VALIDATION OF FINANCIAL ASSISTANCE USING THE SAP
To validate the giving of financial assistance by SAP, certain steps must be taken by the company:
Held not more than 30 days before passing of the shareholder resolution
The directors make a declaration at the meeting
All/ a majority of the directors make a declaration setting out:
The declaration must be lodged with the Companies Registration Office within 21 days of the financial assistance being given
The declaration must be provided to the shareholders so that they can approve the giving of financial assistance
Shareholders must pass a special resolution (i.e. at least 75% of members entitled to vote must vote in favour of it) approving the financial assistance not more than 12 months prior to the financial assistance being given and within 30 days of the declaration above being made
If the resolution is unanimously passed, it takes effect immediately and the financial assistance can be given immediately
If the resolution is passed by a majority, rather than by all members entitled to vote, it will not be treated as having been passed until 21 days after the last member signs unless an earlier effective date is referred to in the resolution and all voting members agree to waive the 21 day period
Unless members holding at least 90% of each class of voting shares in issue vote in favour of the special resolution the company must wait 30 days from the resolution being passed before giving the financial assistance
The Shareholder resolution must be lodged with the Companies Registration Office within 15 days
An accountant or auditor’s report is not required for the financial assistance SAP. However, given the potential liability for directors in carrying out a SAP (discussed below), directors will require financial information on which to base their declaration and, in particular, projections for a 12 month period.
Where a director makes a declaration without reasonable grounds for the opinion as to the solvency of the company, the director may be found to be personally liable for all of the debts of the company. If the company is wound up within 12 months of the date of the declaration and its debts are not paid or provided for within 12 months of the winding up commencing, it will be presumed, until the contrary is shown, that each director who made the declaration did not have reasonable grounds for doing so.
Practical steps that can be taken by the directors to support their opinion include the review at board level of projected cash-flow and working capital for the coming 12 months (at a minimum).
Transactions in breach of Section 82 are voidable at the instance of the company against any person who had notice of the facts constituting the breach.

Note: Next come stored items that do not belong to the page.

Crystal  Theory  Work of adhesion W<sub>adh</sub> for rigid separation [J/m2]
single-layer SnS<sub>2</sub> on a CoSi<sub>2</sub>(110) electrode  ML-r2SCAN+rVV10  4.1
single-layer GeS on a TiSe<sub>2</sub> electrode  ML-r2SCAN+rVV10  0.3
single-layer HfSe<sub>2</sub> on an Al(111) electrode  ML-r2SCAN+rVV10  0.5
single-layer ZrS<sub>3</sub> on a Sn(101) electrode  ML-r2SCAN+rVV10  0.3
single-layer PdSe<sub>2</sub> on an In(001) electrode  ML-r2SCAN+rVV10  0.7
single-layer WSe<sub>2</sub> on a Sc(0001) electrode  ML-r2SCAN+rVV10  1.8
monolayer GaS on Nb(110)  ML-r2SCAN+rVV10  4.6
single-layer BiOBr on a TiTe<sub>2</sub> electrode  ML-r2SCAN+rVV10  0.2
Estimates, from a fitted model

The ML-estimated Debye temperature Θ_D of BaCe3SiN5 (room temperature) is 482 K.

The ML-estimated Debye temperature Θ_D of Cs2 H6 S3 (room temperature) is 152 K.

The ML-estimated Debye temperature Θ_D of Cu1 Na1 O4 V1 (room temperature) is 447 K.

The ML-estimated Debye temperature Θ_D of Nb1 Re2 (room temperature) is 339 K.

The ML-estimated Debye temperature Θ_D of Ce1 Eu1 Sn1 (room temperature) is 186 K.

The ML-estimated Debye temperature Θ_D of Pt2Pb (room temperature) is 183 K.

The ML-estimated Debye temperature Θ_D of TbCdC2 (room temperature) is 174 K.

The ML-estimated Debye temperature Θ_D of Fe2.63Cu0.03Rh5B2 (room temperature) is 448 K.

Estimates, from a fitted model

Columns: ML-estimated fundamental band gap [electron volts]; ML-estimated thermal conductivity [W m⁻¹ K⁻¹]; ML-estimated bulk modulus K [GPa]
ClO, 4.73 2.28 6.7
strontium lanthanum iron oxide (Sr₀.₇La₀.₃FeO₂.₉₈₈), 1.08 2.90 159
zinc mercury telluride (Zn₀.₈₉Hg₀.₁₁Te), 1.69 2.50 48.7
AsSBr, 2.40 1.39 14.5
Eu₀.₉Yb₀.₁B₃O₆, 3.54 7.3 118
copper gallium molybdenum oxide (CuGa₀.₁₅Mo₀.₈₅O₂), 1.41 2.89 151
barium terbium gadolinium sulfide (BaTbGdS₄), 2.71 1.21 63
SeCrO₅, 2.23 5.3 50
barium strontium fluoride (Ba₀.₉₅Sr₀.₀₅F₂), 10.41 4.46 57
praseodymium samarium oxide (Pr₀.₈Sm₁.₂O₃), 4.53 2.07 141
barium zinc palladium oxide (Ba₂Zn₃Pd₇O₁₄), 1.22 3.30 126
Si₀.₂₅Ge₀.₇₅O₂, 5.74 7.3 55
KSbTe₂, 0.50 0.80 24.1
NaCr2BiO5, 1.73 2.31 134
ZrP₂O₈, 5.99 6.8 95
cesium neodymium lead sulfide (CsNdPb₂S₄), 1.91 0.62 33.9
AgMgPS₄ [Pna2₁, No. 33], 2.89 1.03 42.0
Cu₂ZnSeS₄, 1.76 2.09 61
Ca0.6Sr0.4NbNO2, 2.11 2.45 151
sodium lanthanum telluride (NaLaTe₂), 2.33 1.58 28.0
potassium barium molybdenum oxide (K₄BaMo₃O₁₂), 4.21 1.59 33.6
tantalum silver selenide (TaAg₃Se₄), 2.26 0.97 21.6
Sr4BiNbO [I4mm], 0.61 0.77 46.2
HgSe₀.₀₁O₀.₉₉, 2.17 2.39 45.3
HgAg₂GeSe₄ [I-4, No. 82], 0.91 0.471 48.3
K2IrO3, 0.36 2.55 58
Gd₂SiBr₁.₇W₀.₃ [P-3m1, No. 164], 0.05 1.42 36.4
lithium scandium selenide (LiScSe₂), 2.17 2.61 47.6
MoNa₃PO₃, 2.40 2.11 36.9
silver bismuth scandium sulfide (AgBi₀.₉Sc₀.₁S₂), 1.02 0.358 54
Li2.88Ag0.12PS4, 3.40 1.89 35.8
Cd0.12Zn5.88S13, 2.63 2.40 77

The revisions to the treatment of financial assistance brought about by the Act have been largely welcomed. Section 82(5) of the Act clarifies that financial assistance in relation to the acquisition of shares in a company or its holding company is not prohibited if the company’s principal purpose in giving the assistance is not to give it for the purpose of any such acquisition. This has brought transactions which in the past, might have been “whitewashed” as a precautionary measure outside the scope of the prohibition. The changes to the wording of the refinancing exemption have also been helpful for companies and their advisors. In addition, the fact that directors will not be required to assume (where relevant) either that the company will be called upon to pay moneys on foot of a guarantee given or, that security given will be realised in determining its solvency is informative and helpful.